The Third Sunday in Advent, Year C - December 11, 2016

The Reverend Amelie Wilmer Minor
Sermon Text: 

The Third Sunday of Advent

Year C

December 11, 2016

The Reverend Amelie Wilmer Minor


When John heard in prison what the Messiah was doing, he sent word by his disciples and said to him, “Are you the one who is to come, or are we to wait for another?” Jesus answered them, “Go and tell John what you hear and see: the blind receive their sight, the lame walk, the lepers are cleansed, the deaf hear, the dead are raised, and the poor have good news brought to them. And blessed is anyone who takes no offense at me.”

As they went away, Jesus began to speak to the crowds about John: “What did you go out into the wilderness to look at? A reed shaken by the wind? What then did you go out to see? Someone dressed in soft robes? Look, those who wear soft robes are in royal palaces. What then did you go out to see? A prophet? Yes, I tell you, and more than a prophet. This is the one about whom it is written,

‘See, I am sending my messenger ahead of you,
who will prepare your way before you.’

“Truly I tell you, among those born of women no one has arisen greater than John the Baptist; yet the least in the kingdom of heaven is greater than he.” (Matthew 11:2-11)

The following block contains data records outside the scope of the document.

Al 7.465 4.227 16.294
Al 4.525 0.848 16.499
Al 2.417 6.496 16.514
Al 0.678 1.983 16.593
Al -0.159 5.088 16.636
O 7.267 11.092 16.556
Al 4.345 3.966 16.73
Al 4.072 9.162 16.684
O 10.36 1.46 16.811
O 0.744 6.517 16.933
O 2.591 8.217 16.857
Al 0.977 9.097 16.889
O 9.724 5.837 16.96
Al 9.623 7.623 17.025
O 7.971 8.278 17.082
O 6.17 1.44 17.209
O 3.837 2.365 17.29
O 5.929 4.522 17.379
O 3.236 5.223 17.413
O 5.337 8.064 17.358
O 10.768 8.919 17.439
O 0.035 3.564 17.474
O 3.998 10.764 17.466
O 8.525 3.819 17.766
Al 9.587 2.46 18.003
Al 7.168 0.364 18.077
O 1.519 1.386 18.092
O 1.566 9.862 18.467
O 8.521 1.191 18.737
Al 9.073 5.364 18.693
Al 3.34 2.328 18.986
O 9.708 7.232 19.002
Al 5.084 7.684 19.073
Al 10.278 9.309 19.129
Al 1.546 -0.013 19.195
Al 5.907 4.646 19.213
O 2.162 3.681 19.325
O 8.685 10.13 19.337
O 5.924 10.806 19.26
O -0.618 11.026 19.309
Al 0.341 3.475 19.358
O 10.737 4.969 19.405
Al 2.947 5.325 19.378
O 4.661 6.018 19.41
O 3.759 8.824 19.413
Al 4.109 10.663 19.369
O 10.589 2.206 19.479
O 1.7 6.648 19.467
O 3.41 0.606 19.59
Al 9.879 0.512 19.673
O 4.829 3.273 19.674
O 7.554 5.218 19.695
Al 1.958 8.456 19.65
Al -0.175 6.67 19.8
O 6.509 8.103 19.94
Al 7.127 9.693 19.875
O 0.134 8.502 20.067
O 1.595 -0.27 21.127
O 6.753 2.094 21.32
O 0.562 3.634 21.279
O 3.07 5.132 21.302
O 3.99 10.625 21.324
O 9.335 0.635 21.397
O 3.408 2.286 21.53
O 5.823 4.782 21.507
O 10.792 6.315 21.531
O 2.056 8.667 21.467
Al 5.26 2.942 21.571
O 8.985 3.859 21.552
O 7.259 9.761 21.641
Al 3.174 0.462 21.691
Al 7.623 5.139 21.659
O 8.039 6.934 21.705
O 4.839 7.644 21.737
O 10.041 9.287 21.703
Al 0.493 9.609 21.772
Al 8.362 2.141 21.897
Al 2.25 3.644 21.877
Al 10.631 4.513 21.907
Al 6.645 8.07 21.908
Al 4.498 5.896 22.004
Al 3.679 9.009 22.029
Al 9.648 7.541 22.115
Al 8.779 10.492 22.152
H 6.269 -0.247 22.899
H -0.003 1.292 22.851
H 1.383 6.712 22.899
N 3.106 0.513 23.649
N 5.271 2.866 23.623

A periodic cell (Al52Ga75H4N74O79, charge -1), relaxed in r2SCAN:
284
Lattice="11.4785 0 0 -0.4415 11.47 0 -0.3313 -0.3754 23.6772" pbc="T T T"
N 7.834 5.523 0.02
N 0.776 10.093 0.045
N 8.721 2.483 0.125
N 2.504 4.019 0.088
N 4.703 6.279 0.126
N 6.95 8.598 0.113
N 6.525 0.204 0.231
N 0.323 1.699 0.197
N 10.923 4.805 0.152
N 3.887 9.383 0.183
N 1.65 7.075 0.254
N 10.018 7.831 0.305
N 9.14 10.906 0.287
Ga 5.152 1.516 0.696
Ga 2.145 2.207 0.717
Ga 7.343 3.781 0.715
Ga 6.511 6.791 0.713
Ga 10.461 3.019 0.79
Ga 4.298 4.488 0.754
Ga 1.201 5.256 0.821
Ga 3.452 7.589 0.807
Ga 5.653 9.857 0.817
Ga 2.528 10.642 0.755
Ga 10.951 11.348 0.809
Ga 8.287 0.753 0.863
Ga 9.523 6.009 0.856
Ga 0.309 8.363 0.858
Ga 8.666 9.096 0.891
N 6.421 6.894 2.61
N 5.186 1.488 2.682
N 2.108 2.212 2.68
N 10.501 2.974 2.73
N 7.402 3.805 2.717
N 4.299 4.506 2.709
N 3.384 7.592 2.737
N 5.62 9.907 2.746
N 2.519 10.643 2.716
N 10.944 11.379 2.746
N 8.283 0.715 2.783
N 1.206 5.27 2.754
N 9.529 6.003 2.812
N 0.308 8.329 2.79
N 8.708 9.099 2.808
Ga 4.717 6.307 3.329
Ga 6.502 0.218 3.377
Ga 3.437 0.956 3.355
Ga 0.352 1.7 3.372
Ga 8.719 2.517 3.391
Ga 5.666 3.265 3.377
Ga 2.546 3.988 3.371
Ga 10.913 4.755 3.413
Ga 1.642 7.052 3.405
Ga 10.01 7.775 3.439
Ga 6.921 8.611 3.378
Ga 3.853 9.374 3.365
Ga 0.777 10.108 3.416
Ga 9.168 10.889 3.409
Ga 7.667 5.652 3.506
N 6.531 0.189 5.322
N 3.472 0.943 5.313
N 0.395 1.648 5.326
N 8.809 2.395 5.33
N 5.787 3.292 5.335
N 2.596 3.965 5.325
N 11.034 4.683 5.347
N 4.706 6.305 5.279
N 1.655 7.032 5.349
N 6.95 8.626 5.318
N 3.863 9.362 5.314
N 10 7.664 5.385
N 0.781 10.061 5.358
N 9.204 10.831 5.353
Ga 6.595 6.723 5.688
Ga 4.379 4.504 5.918
Ga 3.424 7.574 5.946
Ga 8.311 0.646 5.965
Ga 5.252 1.499 5.953
Ga 2.141 2.191 5.978
Ga 10.56 2.917 5.985
Ga 7.69 3.861 6.025
Ga 1.271 5.239 5.992
Ga 9.527 5.754 6.047
Ga 0.297 8.257 5.995
Ga 8.742 9.03 5.968
Ga 5.63 9.875 5.953
Ga 2.55 10.627 5.97
Ga -0.517 11.352 5.998
N 6.6 6.757 7.758
N 8.317 0.641 7.923
N 5.2 1.434 7.901
N 2.124 2.184 7.943
N 4.345 4.492 7.867
N 3.45 7.56 7.897
N 0.368 8.292 7.949
N 8.789 9.063 7.923
N 5.649 9.86 7.902
N 2.551 10.617 7.922
N -0.055 -0.118 7.957
N 10.551 2.922 7.959
N 7.447 3.695 7.981
N 1.252 5.237 7.97
N 9.663 5.998 8.003
Ga 4.828 6.288 8.425
Ga 5.665 3.215 8.504
Ga 2.607 3.964 8.54
Ga 6.996 8.56 8.454
Ga 3.882 9.348 8.529
Ga 6.535 0.181 8.552
Ga 3.451 0.916 8.579
Ga 0.379 1.644 8.633
Ga 8.772 2.415 8.566
Ga 10.946 4.716 8.605
Ga 7.876 5.504 8.555
Ga 1.702 7.035 8.572
Ga 10.091 7.766 8.593
Ga 0.812 10.062 8.607
Ga 9.21 10.849 8.573
N 5.649 3.236 10.44
N 4.815 6.312 10.37
N 7.006 8.637 10.409
N 6.507 0.231 10.504
N 3.422 0.911 10.542
N 8.768 2.422 10.509
N 2.626 3.962 10.509
N 7.833 5.52 10.53
N 3.87 9.362 10.474
N 9.236 10.866 10.524
N 0.373 1.615 10.637
N 10.905 4.717 10.584
N 1.719 7.013 10.563
N 10.094 7.742 10.556
N 0.825 10.003 10.578
Ga 7.414 3.701 11.04
Ga 4.404 4.554 11.047
Ga 1.252 5.201 11.01
Ga 5.655 9.898 11.036
Ga 6.533 6.853 11.057
Ga 3.517 7.567 11.061
Ga 8.787 9.088 11.075
Ga 8.298 0.639 11.187
Ga 5.168 1.507 11.169
Ga 2.149 2.201 11.207
Ga 10.502 2.903 11.154
Ga 2.559 10.599 11.203
Ga 9.556 6.004 11.269
Ga 0.363 8.224 11.252
Ga -0.492 11.252 11.289
H 8.315 0.559 12.721
O 1.127 5.028 12.848
O 6.595 7.383 12.822
O 4.809 1.93 12.949
O 7.33 3.367 12.875
O 4.783 4.778 12.902
O 3.894 7.49 12.872
O 9.079 8.965 12.916
O 5.352 9.979 12.86
O 1.848 2.454 13.05
O 10.41 2.994 13.098
O 9.043 6.131 13.138
O -0.235 10.706 13.092
O 2.573 10.84 13.095
O 0.238 7.858 13.172
Al 5.614 3.315 13.729
Al 8.15 7.673 13.651
Al 0.52 3.591 13.792
Al 5.303 8.367 13.789
Al 8.74 2.909 13.882
Al 4.03 6.055 13.911
Al 0.845 6.38 13.938
Al 4.192 10.88 13.917
Al 10.575 9.206 14.059
Al 1.141 11.153 14.3
Al 2.847 2.416 14.533
O 8.648 1.339 14.75
O -0.288 5.239 14.827
O 2.433 6.21 14.764
O 6.969 8.619 14.845
Al 9.341 5.74 14.914
O 5.529 0.462 15.008
O 4.116 3.623 14.99
O 4.258 9.411 14.96
O 5.088 6.851 15.051
O 9.652 7.631 15.104
O 0.411 0.799 15.157
O 3.03 0.766 15.232
O 6.638 2.985 15.229
O 8.975 4.02 15.188
O 0.719 9.648 15.238
O 9.442 10.25 15.209
Al 10.141 0.506 15.358
O 1.36 3.159 15.368
Al 7.015 1.18 15.582
O 7.527 5.943 15.656
Al 7.958 9.645 15.933
Al 6.499 7.321 16.119
Al 7.457 4.225 16.291
Al 4.488 0.846 16.492
Al 2.416 6.5 16.51
Al 0.621 1.973 16.628
Al -0.166 5.063 16.631
O 7.25 11.098 16.551
Al 4.346 3.975 16.723
Al 4.066 9.164 16.651
O 10.324 1.427 16.843
O 2.578 8.228 16.845
O 0.746 6.486 16.91
Al 0.977 9.128 16.893
O 9.726 5.834 16.958
Al 9.62 7.62 17.019
O 7.967 8.28 17.078
O 6.138 1.444 17.199
O 3.81 2.381 17.274
O 5.319 8.058 17.342
O 5.919 4.534 17.377
O 3.229 5.225 17.415
O 10.769 8.914 17.435
O -0.043 3.546 17.505
O 3.963 10.759 17.451
O 8.5 3.825 17.773
Al 9.572 2.471 18.017
Al 7.145 0.381 18.071
O 1.504 1.39 18.105
O 1.547 9.871 18.482
Al 9.049 5.371 18.692
O 8.489 1.206 18.752
Al 3.284 2.333 18.96
O 9.687 7.241 18.997
Al 5.058 7.691 19.061
Al 10.259 9.315 19.118
Al 1.521 -0.008 19.215
Al 5.879 4.649 19.212
O 5.893 10.813 19.241
O 2.108 3.685 19.329
O 8.669 10.139 19.333
O -0.641 11.033 19.323
Al 0.29 3.49 19.397
O 10.699 4.98 19.432
Al 2.91 5.326 19.369
O 4.631 6.027 19.425
O 3.733 8.828 19.416
Al 4.077 10.668 19.356
O 10.559 2.206 19.507
O 1.662 6.656 19.461
O 3.382 0.619 19.597
Al 9.848 0.517 19.684
O 4.784 3.284 19.668
O 7.527 5.221 19.702
Al 1.93 8.459 19.655
Al -0.211 6.68 19.82
O 6.489 8.113 19.922
Al 7.103 9.706 19.851
O 0.1 8.515 20.084
O 1.571 -0.267 21.147
O 6.717 2.104 21.34
O 0.516 3.651 21.319
O 3.021 5.137 21.284
O 3.964 10.638 21.321
O 9.305 0.646 21.416
O 5.789 4.787 21.51
O 2.027 8.665 21.471
O 3.385 2.301 21.558
Al 5.225 2.955 21.569
O 8.951 3.871 21.583
O 10.762 6.327 21.559
O 7.23 9.787 21.614
Al 3.153 0.472 21.694
Al 7.589 5.148 21.657
O 8.005 6.94 21.713
O 4.814 7.662 21.722
O 10.007 9.271 21.745
Al 0.46 9.602 21.777
Al 8.327 2.152 21.916
Al 2.215 3.656 21.885
Al 6.619 8.097 21.872
Al 10.588 4.534 21.954
Al 4.452 5.913 21.952
Al 3.652 9.021 22.014
Al 8.748 10.494 22.15
Al 9.609 7.532 22.159
H 6.228 -0.187 22.887
H -0.029 1.303 22.854
H 1.301 6.723 22.912
N 3.084 0.527 23.662
N 5.253 2.891 23.654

You have all heard the old saying, the darkness always comes before the dawn.  And yet, during these dark December days, it isn’t easy to take much consolation in that, as much as we know it to be true.  So we light candles, sing our songs, gather together - not just for the sheer joy of the season but to stave off the darkness nipping at our heels.

The story goes that John the Baptist was born on the summer solstice, the lightest day of the year. Six months older than Jesus, he’s quick enough to leap in his mother’s womb when Mary visits her, inspiring the song we sang this morning.  John is a figure of dynamism, judgment, and light, called from his birth to be the prophet of the most high, devoting his entire life to it. 

Yet as this morning’s Gospel passage opens, John finds himself alone in a dark prison cell, and things are not going well for him at all. Not only is he in jail, in trouble with King Herod, but nothing has happened the way he’d hoped.  The messiah was supposed to change things, fix them, so that the wicked no longer prospered and the righteous, like himself, would be rescued. “Prepare the way” John cried out when he saw Jesus at the river Jordan – “here is the one who will separate the wheat from the chaff!”

But far from rescuing John, Jesus was increasingly in trouble himself, and showed no signs of living up to John’s expectations.  While John ate locusts in the wilderness, Jesus was turning water into wine.  While John had spent his whole life warning people to repent and save their souls, Jesus came along and told them to leave the saving to God, calling them instead to love one another.   John had expected Jesus to wield an ax, striking away the rotten wood of the world, and instead Jesus pointed out all the new growth that John may not have been able see.  Not only did this confuse John, it disillusioned him.  “Are you the one, or are we to wait for another?”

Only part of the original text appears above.